> [Task description]: Line for line, the listing below is to be transcribed exactly.

> [Provided information]:
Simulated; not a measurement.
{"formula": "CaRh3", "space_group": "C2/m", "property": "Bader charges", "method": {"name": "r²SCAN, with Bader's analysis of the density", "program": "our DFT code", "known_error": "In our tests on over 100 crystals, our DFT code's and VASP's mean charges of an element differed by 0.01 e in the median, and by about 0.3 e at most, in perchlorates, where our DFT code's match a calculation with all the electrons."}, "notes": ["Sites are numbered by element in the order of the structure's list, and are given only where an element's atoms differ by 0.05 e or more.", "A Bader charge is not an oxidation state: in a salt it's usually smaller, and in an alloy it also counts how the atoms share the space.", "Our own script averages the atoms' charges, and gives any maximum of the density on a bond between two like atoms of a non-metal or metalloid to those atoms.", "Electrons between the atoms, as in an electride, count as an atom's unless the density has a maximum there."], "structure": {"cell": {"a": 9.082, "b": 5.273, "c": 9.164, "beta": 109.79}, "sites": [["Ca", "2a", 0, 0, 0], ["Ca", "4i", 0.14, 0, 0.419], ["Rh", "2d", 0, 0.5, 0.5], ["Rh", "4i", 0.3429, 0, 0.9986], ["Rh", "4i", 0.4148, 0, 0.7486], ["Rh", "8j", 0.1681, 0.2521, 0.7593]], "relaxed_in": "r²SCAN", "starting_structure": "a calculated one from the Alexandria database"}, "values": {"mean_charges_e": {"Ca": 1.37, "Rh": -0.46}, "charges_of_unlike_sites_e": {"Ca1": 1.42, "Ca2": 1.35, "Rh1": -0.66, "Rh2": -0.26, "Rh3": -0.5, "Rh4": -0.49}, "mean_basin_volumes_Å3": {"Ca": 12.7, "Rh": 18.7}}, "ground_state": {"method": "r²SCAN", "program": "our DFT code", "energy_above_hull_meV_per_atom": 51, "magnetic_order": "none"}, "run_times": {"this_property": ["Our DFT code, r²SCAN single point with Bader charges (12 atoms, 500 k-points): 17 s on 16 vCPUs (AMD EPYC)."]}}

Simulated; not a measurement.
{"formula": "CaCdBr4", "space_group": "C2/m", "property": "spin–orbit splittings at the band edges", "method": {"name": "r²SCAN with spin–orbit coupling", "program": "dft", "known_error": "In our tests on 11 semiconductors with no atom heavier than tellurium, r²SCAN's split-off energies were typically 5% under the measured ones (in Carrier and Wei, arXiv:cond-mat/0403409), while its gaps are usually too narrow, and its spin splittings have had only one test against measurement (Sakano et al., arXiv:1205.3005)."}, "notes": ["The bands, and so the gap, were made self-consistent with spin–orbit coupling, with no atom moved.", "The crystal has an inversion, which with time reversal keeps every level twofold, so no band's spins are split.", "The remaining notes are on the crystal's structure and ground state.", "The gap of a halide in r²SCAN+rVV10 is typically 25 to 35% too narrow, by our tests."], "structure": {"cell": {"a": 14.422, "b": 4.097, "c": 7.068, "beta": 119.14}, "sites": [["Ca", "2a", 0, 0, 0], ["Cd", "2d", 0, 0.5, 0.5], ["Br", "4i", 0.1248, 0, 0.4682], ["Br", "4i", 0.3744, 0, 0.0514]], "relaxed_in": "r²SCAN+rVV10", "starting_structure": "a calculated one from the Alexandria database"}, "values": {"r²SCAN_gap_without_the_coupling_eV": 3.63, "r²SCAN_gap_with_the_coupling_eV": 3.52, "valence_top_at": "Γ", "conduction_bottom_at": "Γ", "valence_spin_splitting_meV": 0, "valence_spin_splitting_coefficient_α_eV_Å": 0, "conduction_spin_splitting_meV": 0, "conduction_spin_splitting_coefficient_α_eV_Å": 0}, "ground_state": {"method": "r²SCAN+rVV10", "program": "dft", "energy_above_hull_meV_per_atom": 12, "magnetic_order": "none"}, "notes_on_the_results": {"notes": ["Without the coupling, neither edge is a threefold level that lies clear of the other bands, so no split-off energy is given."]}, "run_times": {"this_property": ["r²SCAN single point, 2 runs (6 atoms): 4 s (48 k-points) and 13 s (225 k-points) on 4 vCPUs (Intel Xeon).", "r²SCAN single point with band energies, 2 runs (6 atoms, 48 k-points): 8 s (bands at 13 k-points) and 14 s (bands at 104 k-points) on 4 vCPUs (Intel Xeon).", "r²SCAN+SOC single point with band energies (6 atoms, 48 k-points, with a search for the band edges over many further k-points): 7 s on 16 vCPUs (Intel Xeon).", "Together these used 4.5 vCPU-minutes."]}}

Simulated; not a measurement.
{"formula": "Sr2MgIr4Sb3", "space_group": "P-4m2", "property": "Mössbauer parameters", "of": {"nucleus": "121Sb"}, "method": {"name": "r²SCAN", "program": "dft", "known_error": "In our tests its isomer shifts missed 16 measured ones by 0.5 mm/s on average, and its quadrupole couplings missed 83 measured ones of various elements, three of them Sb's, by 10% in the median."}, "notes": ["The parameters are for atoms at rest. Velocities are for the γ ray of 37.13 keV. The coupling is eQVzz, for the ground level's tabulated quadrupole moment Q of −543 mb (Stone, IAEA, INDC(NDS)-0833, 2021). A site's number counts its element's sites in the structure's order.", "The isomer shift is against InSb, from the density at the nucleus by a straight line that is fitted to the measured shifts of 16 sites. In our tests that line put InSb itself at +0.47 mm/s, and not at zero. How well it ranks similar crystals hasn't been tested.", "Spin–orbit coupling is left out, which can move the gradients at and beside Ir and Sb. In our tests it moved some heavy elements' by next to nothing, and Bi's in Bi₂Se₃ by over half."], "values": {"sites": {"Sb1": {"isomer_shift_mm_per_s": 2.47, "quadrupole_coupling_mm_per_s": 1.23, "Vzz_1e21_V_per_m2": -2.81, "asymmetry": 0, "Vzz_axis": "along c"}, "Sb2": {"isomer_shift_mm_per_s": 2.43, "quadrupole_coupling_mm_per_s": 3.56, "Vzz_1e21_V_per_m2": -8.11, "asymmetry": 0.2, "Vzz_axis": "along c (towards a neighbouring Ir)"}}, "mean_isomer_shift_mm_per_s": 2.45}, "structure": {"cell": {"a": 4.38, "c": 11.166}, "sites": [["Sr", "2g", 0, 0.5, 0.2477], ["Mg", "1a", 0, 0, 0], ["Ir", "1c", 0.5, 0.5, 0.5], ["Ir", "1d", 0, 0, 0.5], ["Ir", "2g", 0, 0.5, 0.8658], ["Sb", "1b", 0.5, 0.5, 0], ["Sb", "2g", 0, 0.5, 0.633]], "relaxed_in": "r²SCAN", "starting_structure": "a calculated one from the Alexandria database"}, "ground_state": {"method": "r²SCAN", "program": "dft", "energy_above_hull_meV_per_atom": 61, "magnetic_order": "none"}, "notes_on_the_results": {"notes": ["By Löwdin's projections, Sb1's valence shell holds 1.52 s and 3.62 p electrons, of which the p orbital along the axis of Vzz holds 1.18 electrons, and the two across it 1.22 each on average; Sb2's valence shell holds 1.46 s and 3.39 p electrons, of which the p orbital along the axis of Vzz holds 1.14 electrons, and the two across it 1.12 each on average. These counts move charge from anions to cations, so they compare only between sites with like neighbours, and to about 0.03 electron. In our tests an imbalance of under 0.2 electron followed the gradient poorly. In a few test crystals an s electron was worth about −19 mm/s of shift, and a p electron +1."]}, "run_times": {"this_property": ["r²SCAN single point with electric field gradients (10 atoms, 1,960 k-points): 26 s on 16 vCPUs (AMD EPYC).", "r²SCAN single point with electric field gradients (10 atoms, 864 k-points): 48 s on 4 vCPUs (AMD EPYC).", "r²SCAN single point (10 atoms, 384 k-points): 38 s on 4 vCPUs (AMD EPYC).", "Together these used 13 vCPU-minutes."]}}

> [Written response]:
Simulated; not a measurement.
{"formula": "CaRh3", "space_group": "C2/m", "property": "Bader charges", "method": {"name": "r²SCAN, with Bader's analysis of the density", "program": "our DFT code", "known_error": "In our tests on over 100 crystals, our DFT code's and VASP's mean charges of an element differed by 0.01 e in the median, and by about 0.3 e at most, in perchlorates, where our DFT code's match a calculation with all the electrons."}, "notes": ["Sites are numbered by element in the order of the structure's list, and are given only where an element's atoms differ by 0.05 e or more.", "A Bader charge is not an oxidation state: in a salt it's usually smaller, and in an alloy it also counts how the atoms share the space.", "Our own script averages the atoms' charges, and gives any maximum of the density on a bond between two like atoms of a non-metal or metalloid to those atoms.", "Electrons between the atoms, as in an electride, count as an atom's unless the density has a maximum there."], "structure": {"cell": {"a": 9.082, "b": 5.273, "c": 9.164, "beta": 109.79}, "sites": [["Ca", "2a", 0, 0, 0], ["Ca", "4i", 0.14, 0, 0.419], ["Rh", "2d", 0, 0.5, 0.5], ["Rh", "4i", 0.3429, 0, 0.9986], ["Rh", "4i", 0.4148, 0, 0.7486], ["Rh", "8j", 0.1681, 0.2521, 0.7593]], "relaxed_in": "r²SCAN", "starting_structure": "a calculated one from the Alexandria database"}, "values": {"mean_charges_e": {"Ca": 1.37, "Rh": -0.46}, "charges_of_unlike_sites_e": {"Ca1": 1.42, "Ca2": 1.35, "Rh1": -0.66, "Rh2": -0.26, "Rh3": -0.5, "Rh4": -0.49}, "mean_basin_volumes_Å3": {"Ca": 12.7, "Rh": 18.7}}, "ground_state": {"method": "r²SCAN", "program": "our DFT code", "energy_above_hull_meV_per_atom": 51, "magnetic_order": "none"}, "run_times": {"this_property": ["Our DFT code, r²SCAN single point with Bader charges (12 atoms, 500 k-points): 17 s on 16 vCPUs (AMD EPYC)."]}}

Simulated; not a measurement.
{"formula": "CaCdBr4", "space_group": "C2/m", "property": "spin–orbit splittings at the band edges", "method": {"name": "r²SCAN with spin–orbit coupling", "program": "dft", "known_error": "In our tests on 11 semiconductors with no atom heavier than tellurium, r²SCAN's split-off energies were typically 5% under the measured ones (in Carrier and Wei, arXiv:cond-mat/0403409), while its gaps are usually too narrow, and its spin splittings have had only one test against measurement (Sakano et al., arXiv:1205.3005)."}, "notes": ["The bands, and so the gap, were made self-consistent with spin–orbit coupling, with no atom moved.", "The crystal has an inversion, which with time reversal keeps every level twofold, so no band's spins are split.", "The remaining notes are on the crystal's structure and ground state.", "The gap of a halide in r²SCAN+rVV10 is typically 25 to 35% too narrow, by our tests."], "structure": {"cell": {"a": 14.422, "b": 4.097, "c": 7.068, "beta": 119.14}, "sites": [["Ca", "2a", 0, 0, 0], ["Cd", "2d", 0, 0.5, 0.5], ["Br", "4i", 0.1248, 0, 0.4682], ["Br", "4i", 0.3744, 0, 0.0514]], "relaxed_in": "r²SCAN+rVV10", "starting_structure": "a calculated one from the Alexandria database"}, "values": {"r²SCAN_gap_without_the_coupling_eV": 3.63, "r²SCAN_gap_with_the_coupling_eV": 3.52, "valence_top_at": "Γ", "conduction_bottom_at": "Γ", "valence_spin_splitting_meV": 0, "valence_spin_splitting_coefficient_α_eV_Å": 0, "conduction_spin_splitting_meV": 0, "conduction_spin_splitting_coefficient_α_eV_Å": 0}, "ground_state": {"method": "r²SCAN+rVV10", "program": "dft", "energy_above_hull_meV_per_atom": 12, "magnetic_order": "none"}, "notes_on_the_results": {"notes": ["Without the coupling, neither edge is a threefold level that lies clear of the other bands, so no split-off energy is given."]}, "run_times": {"this_property": ["r²SCAN single point, 2 runs (6 atoms): 4 s (48 k-points) and 13 s (225 k-points) on 4 vCPUs (Intel Xeon).", "r²SCAN single point with band energies, 2 runs (6 atoms, 48 k-points): 8 s (bands at 13 k-points) and 14 s (bands at 104 k-points) on 4 vCPUs (Intel Xeon).", "r²SCAN+SOC single point with band energies (6 atoms, 48 k-points, with a search for the band edges over many further k-points): 7 s on 16 vCPUs (Intel Xeon).", "Together these used 4.5 vCPU-minutes."]}}

Simulated; not a measurement.
{"formula": "Sr2MgIr4Sb3", "space_group": "P-4m2", "property": "Mössbauer parameters", "of": {"nucleus": "121Sb"}, "method": {"name": "r²SCAN", "program": "dft", "known_error": "In our tests its isomer shifts missed 16 measured ones by 0.5 mm/s on average, and its quadrupole couplings missed 83 measured ones of various elements, three of them Sb's, by 10% in the median."}, "notes": ["The parameters are for atoms at rest. Velocities are for the γ ray of 37.13 keV. The coupling is eQVzz, for the ground level's tabulated quadrupole moment Q of −543 mb (Stone, IAEA, INDC(NDS)-0833, 2021). A site's number counts its element's sites in the structure's order.", "The isomer shift is against InSb, from the density at the nucleus by a straight line that is fitted to the measured shifts of 16 sites. In our tests that line put InSb itself at +0.47 mm/s, and not at zero. How well it ranks similar crystals hasn't been tested.", "Spin–orbit coupling is left out, which can move the gradients at and beside Ir and Sb. In our tests it moved some heavy elements' by next to nothing, and Bi's in Bi₂Se₃ by over half."], "values": {"sites": {"Sb1": {"isomer_shift_mm_per_s": 2.47, "quadrupole_coupling_mm_per_s": 1.23, "Vzz_1e21_V_per_m2": -2.81, "asymmetry": 0, "Vzz_axis": "along c"}, "Sb2": {"isomer_shift_mm_per_s": 2.43, "quadrupole_coupling_mm_per_s": 3.56, "Vzz_1e21_V_per_m2": -8.11, "asymmetry": 0.2, "Vzz_axis": "along c (towards a neighbouring Ir)"}}, "mean_isomer_shift_mm_per_s": 2.45}, "structure": {"cell": {"a": 4.38, "c": 11.166}, "sites": [["Sr", "2g", 0, 0.5, 0.2477], ["Mg", "1a", 0, 0, 0], ["Ir", "1c", 0.5, 0.5, 0.5], ["Ir", "1d", 0, 0, 0.5], ["Ir", "2g", 0, 0.5, 0.8658], ["Sb", "1b", 0.5, 0.5, 0], ["Sb", "2g", 0, 0.5, 0.633]], "relaxed_in": "r²SCAN", "starting_structure": "a calculated one from the Alexandria database"}, "ground_state": {"method": "r²SCAN", "program": "dft", "energy_above_hull_meV_per_atom": 61, "magnetic_order": "none"}, "notes_on_the_results": {"notes": ["By Löwdin's projections, Sb1's valence shell holds 1.52 s and 3.62 p electrons, of which the p orbital along the axis of Vzz holds 1.18 electrons, and the two across it 1.22 each on average; Sb2's valence shell holds 1.46 s and 3.39 p electrons, of which the p orbital along the axis of Vzz holds 1.14 electrons, and the two across it 1.12 each on average. These counts move charge from anions to cations, so they compare only between sites with like neighbours, and to about 0.03 electron. In our tests an imbalance of under 0.2 electron followed the gradient poorly. In a few test crystals an s electron was worth about −19 mm/s of shift, and a p electron +1."]}, "run_times": {"this_property": ["r²SCAN single point with electric field gradients (10 atoms, 1,960 k-points): 26 s on 16 vCPUs (AMD EPYC).", "r²SCAN single point with electric field gradients (10 atoms, 864 k-points): 48 s on 4 vCPUs (AMD EPYC).", "r²SCAN single point (10 atoms, 384 k-points): 38 s on 4 vCPUs (AMD EPYC).", "Together these used 13 vCPU-minutes."]}}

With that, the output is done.